PubSubIO -> deserialize -> unpack -> fusion break -> validation/transform -> DatastoreIO.
Here is my fusion breaker, largely copied from the JdbcIO class. It uses a trigger to break down the data that are in the global window.
public class BreakFusionTransform<T> extends PTransform<PCollection<T>, PCollection<T>> {
@Override
public PCollection<T> expand(PCollection<T> input) {
return input
.apply(ParDo.of(new RandomKeyFn<T>()))
.apply(Window.<KV<Integer, T>>triggering(
Repeatedly.forever(
AfterProcessingTime
.pastFirstElementInPane()
.plusDelayOf(Duration.standardSeconds(2L))))
.discardingFiredPanes())
.apply(GroupByKey.<Integer, T>create())
.apply(Values.<Iterable<T>>create())
.apply(Flatten.<T>iterables());
}
private static class RandomKeyFn<T> extends DoFn<T, KV<Integer, T>> {
private Random random;
@Setup
public void setup() {
random = new Random();
}
@ProcessElement
public void processElement(ProcessContext context) {
context.output(KV.of(random.nextInt(), context.element()));
}
}
}
It works most of the time, except on several occasions when it generates less number of outputs than the number of inputs, even after the streaming input is done and the pipeline goes idle for ten minutes.

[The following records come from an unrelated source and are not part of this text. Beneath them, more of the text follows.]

(11-20) rhombohedral CdZn2S3 surface in R3m, rhombohedral, film thickness 3.9 Å by HSE06 -> electron affinity 3.12 eV
Ga3AlBAs5 in Cm, (010) surface, 5.8 Å film by WC -> electron affinity 5.00 eV
(100) stannite Cu2CdSiTe4 surface, film thickness 15.2 Å by r²SCAN -> electron affinity 4.67 eV
Y4ScAs5 in I4/m, (100) surface, 9.0 Å film by BLYP -> electron affinity 3.69 eV
WMoSSe3, neutral Se-site vacancy (VSe) (site 1 of 3) in a sheet, periodic cell with 36 atoms by HISS (remark: doubtful) -> electron affinity 4.42 eV
(11-20) delafossite ScAgO2 surface, film thickness 4.8 Å by MGGAC -> electron affinity 2.24 eV
(101) tetragonal AgBiOSe surface in P4/nmm, tetragonal, film thickness 11.0 Å by PBEsol -> electron affinity 4.69 eV
(100) tetragonal In2AlAs2Sb surface in I-4m2, tetragonal, film thickness 4.3 Å by HISS+SOC -> electron affinity 3.43 eV
(010) orthorhombic BaAg2Te2 surface in Pnma, orthorhombic, film thickness 4.6 Å by r²SCAN -> electron affinity 2.85 eV
In2BiTe in Cmcm, (001) surface, 12.3 Å film by HSEsol+SOC (remark: doubtful: this k-mesh is coarse for a metal) -> electron affinity 4.05 eV
(010) monoclinic Ga2SSeTe surface in Cc, monoclinic, film thickness 6.9 Å by LDA -> electron affinity 4.43 eV
(100) tetragonal Ag2AlBSe4 surface in I-4, tetragonal, film thickness 14.4 Å by mBEEF -> electron affinity 4.90 eV
(111) cubic Rb2PdF6 surface in Fm-3m, cubic, film thickness 4.9 Å by HSE06 -> electron affinity 3.67 eV
(110) orthorhombic SnGe5 surface in Cmc21, orthorhombic, hydrogen-terminated film, 12.3 Å thick by HISS -> electron affinity 3.28 eV
(11-20) rhombohedral Cd3Hg2S2Te3 surface in R3m, rhombohedral, film thickness 4.4 Å by r²SCAN -> electron affinity 3.64 eV
(100) tetragonal SrTe3 surface in P-421m, tetragonal, film thickness 7.8 Å by r²SCAN -> electron affinity 4.33 eV
MgHgTe2 in P3m1, (11-20) surface, 9.2 Å film by rev-vdW-DF2 -> electron affinity 4.20 eV
Cs2AgVS4 in Fddd, (010) surface, 17.4 Å film by HSE06 -> electron affinity 3.10 eV
CaLa2ThN4 in I4/mmm, (100) surface, 7.7 Å film by HSE06 -> electron affinity 1.27 eV
(010) monoclinic BeZnS2 surface in Cm, monoclinic, film thickness 9.0 Å by HSE06 -> electron affinity 3.09 eV
(001) monoclinic LiTlHgTe2 surface in C2/m, monoclinic, film thickness 9.1 Å by HISS -> electron affinity 3.24 eV
(100) tetragonal Ba2AgSbO6 surface in I4/m, tetragonal, film thickness 11.2 Å by HSE03 -> electron affinity 5.05 eV
(110) triclinic InAlSe2 surface in P-1, triclinic, film thickness 14.1 Å by r²SCAN -> electron affinity 3.90 eV
(11-20) rhombohedral Cd3Hg2SeTe4 surface in R3m, rhombohedral, film thickness 4.5 Å by HSE06 -> electron affinity 3.36 eV
TaMoReSe6, Br substituting for Se (next to 1 Mo and 2 Re) in a sheet, 1 in 18 by r²SCAN (remark: doubtful) -> electron affinity 4.19 eV
Cu2GeS3 in Imm2, (100) surface, 5.6 Å film by r2SCAN+SOC -> electron affinity 5.06 eV
YScSb2, (001)-oriented film, thickness ≈ 8 Å, indexed as {110} in the underlying cubic cell, P substituted for the outermost Sb by HSEsol -> electron affinity 3.25 eV
RbMgCrBr6, (11-20)-oriented film, ca. 10 Å thick by TM -> electron affinity 5.23 eV
AgGaTe2 in P21/c, (100) surface, 7.6 Å film by BEEF-vdW -> electron affinity 3.66 eV
(110) cubic Rb3CoH6 surface in Fm-3m, cubic, film thickness 8.9 Å by HISS+SOC -> electron affinity 1.54 eV
Cs2CaCdI6, (10-10)-oriented film, ca. 7 Å thick by r²SCAN -> electron affinity 2.61 eV
MnGeS4 in C2/m, sheet, 1 layer by HSE06 (remark: doubtful) -> electron affinity 6.25 eV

As seen in the Dataflow Job monitoring console below. The screen shot was taken after the job was drained, after I waited for around 10 minutes for the data to come out of the transform.
*Can someone think of an explanation for that? It feels as if the fusion breaker is holding back or has lost some items. *
I noticed that it only happens when the data volume / data rate is high, forcing the pipeline to scale up in the middle of test run, doubling from 25 to 50 n1-highmem-2 workers. However, I haven't done enough tests to verify if the scaling up is the key to reproduce this problem.
Or maybe the trigger fires off too frequently at once every two seconds?
I am using Dataflow 2.0.0-beta1. The Job Id is "2017-02-23_23_15_34-14025424484787508627".